I understand that being a mother is not what defines me. I understand that motherhood is one of the roles I play in life, but who I am is not limited to being a mum. I understand that I would harm myself and my kids if I were too attached to this role because every action then would come from ego. This said, I do believe that of all the roles I play in life, being a mum is the most important right now. My kids came to the world into our family, and at least during their first eighteen years or so, we have the responsibility to create a safe environment for them. Since they are young, they are still creating their own perception of who they are and the world around them. I know that this perception will change through experience, but I feel that I have the responsibility to at least try to help them have a positive experience of these first years.

Still, when I think about myself as a child, I can recognise that already then, I had my own way of perceiving things. Sometimes, no matter what my parents or other adults said. This means that as a mum, my job is to be clear about what my intentions are, but at the end of the day, the way my kids develop will be pretty much out of my hands. I can only guide and live the life I want them to be inspired by, but they will eventually live the life they will choose and learn the lessons they came to learn.

The way I understand it, ego, or ahamkara in sanskrit, is the aspect of our self that limits us. When we let ego guide us, we act in limited ways. Ego feeds itself, among other things from believing that its importance in this world is connected to how much control we have of our surroundings. Ego is the part of us that is attached to the practical world: what we do, the titles we have, the ideas and believes we have, the material possessions we have, our achievements and our defeats. So, as a mum, how can I keep ego in check? By letting go of control? By not being selfish? By sacrificing everything to my children? Maybe, but there is a catch in this idea of sacrifice too.

One of the basic principles in Karma yoga is yadnya which is translated as sacrifice. Anyone that is a parent would say that in order to be a good parent, we need to make some sacrifice. But what does sacrifice really mean? Can our understanding of sacrifice also feed into our ego?

Sacrifice is explained by Krishna to Arjuna in the Bhagavad Gita as offering our actions to something bigger than us. So, yes, we play our role of parents as a sacrifice when we keep in check our intentions and avoid acting out of fear, own ambition, or a need to control our children. Sacrifice is by no means a concept of self-neglect because connected to the concept of sacrifice is the idea of sustainability. Can I go on like this for long? Also, because once we put ourself in a role of martyr, it is very easy to feed the ego with it. So, where goes the line between not being selfish and neglecting yourself?
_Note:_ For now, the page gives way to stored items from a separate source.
Neural-network predictions for known or invented materials (not calculations)

| compound | space group | functional | static dielectric constant |
|---|---|---|---|
| ZnInSi3AsSe7 | P-1 | ML-r2SCAN and r2SCAN+rVV10 | 9.0 |
| V(SO4)F | C2/c | ML-r2SCAN+U and HSE06 | 7.4 |
| K2Pb2Ti2O7 | P-3 | ML-r2SCAN | 11.3 |
| NbIn5Sn2O14 | Cmmm | ML-r2SCANh | 18.4 |
| Sr3ZrTi2Si9O27 | P-6c2 | ML-r2SCAN | 10.4 |
| Y6Te3As2S3 | P2221 | ML-r2SCAN+rVV10 | 18.9 |
| Ca8Sb3AsSe2S12 | Pnma | ML-r2SCAN | 19.4 |
| sodium trihydroxozincate | R-3 | ML-r2SCAN | 6.03 |
| Ca8Ge3B4S20 | P2/m | ML-HSEsol | 10.5 |
| Cs2HgSnSe4 | P-1 | ML-r2SCAN+rVV10 | 9.7 |
| Cu6NbVTe8 | P-42m | ML-r2SCAN | 10.0 |
| Rb2Ba6Sb5HO | I4/mcm | ML-r2SCAN | 16.0 |
| gallium tantalate | C2 | ML-r2SCANh | 17.5 |
| Mg3SiGe2S9 | C2 | ML-r2SCAN | 7.8 |
| Li2Hf12O25 | P1 | ML-HSE06 | 17.7 |
| Mg4HfN4 | I-4 | ML-r2SCAN | 11.4 |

Neural-network predictions for materials that may not exist (not first-principles results).

ML-DFT-r2SCAN run on MoTaB4 (space group P-6m2, no. 187) finished: imaginary relative permittivity (2nk) at 633 nm = 16.9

From personal experience, I know this line is very thin, and it keeps moving.

I have observed myself rejecting projects or even opportunities using my kids as an excuse. ‘I don’t have time because I want to be present for my kids’. I do want to be present for them, and I think I am, but to be honest, I have, in some occasions asked myself if I wasn’t using my kids as an excuse to not come out of my comfort zone.

This weekend, I signed up to a webinar of an hour and a half each day. In addition, I had some small things I wanted to do that do not include involving the whole family. To begin with, I felt bad conscience, I felt selfish and stressed. Especially towards one of our daughters who needs daily physical activity, and who is quite lonely during the weekends. But I had to let go of my need of always having control over everything. It is ok, from time to time, to dedicate some of our common free time to my own personal and professional growth. I think our daughter has appreciated the opportunity to spend time on her own with her things, and just relax for the weekend. I have made agreements with her, and both yesterday and today she went outside to move either walking or biking. My family do need me, but it doesn’t collapse if I sometimes let go of my need to organise and control everything. This for my own peace of mind, and for my kids to discover that they are completely capable of managing their free time on their own.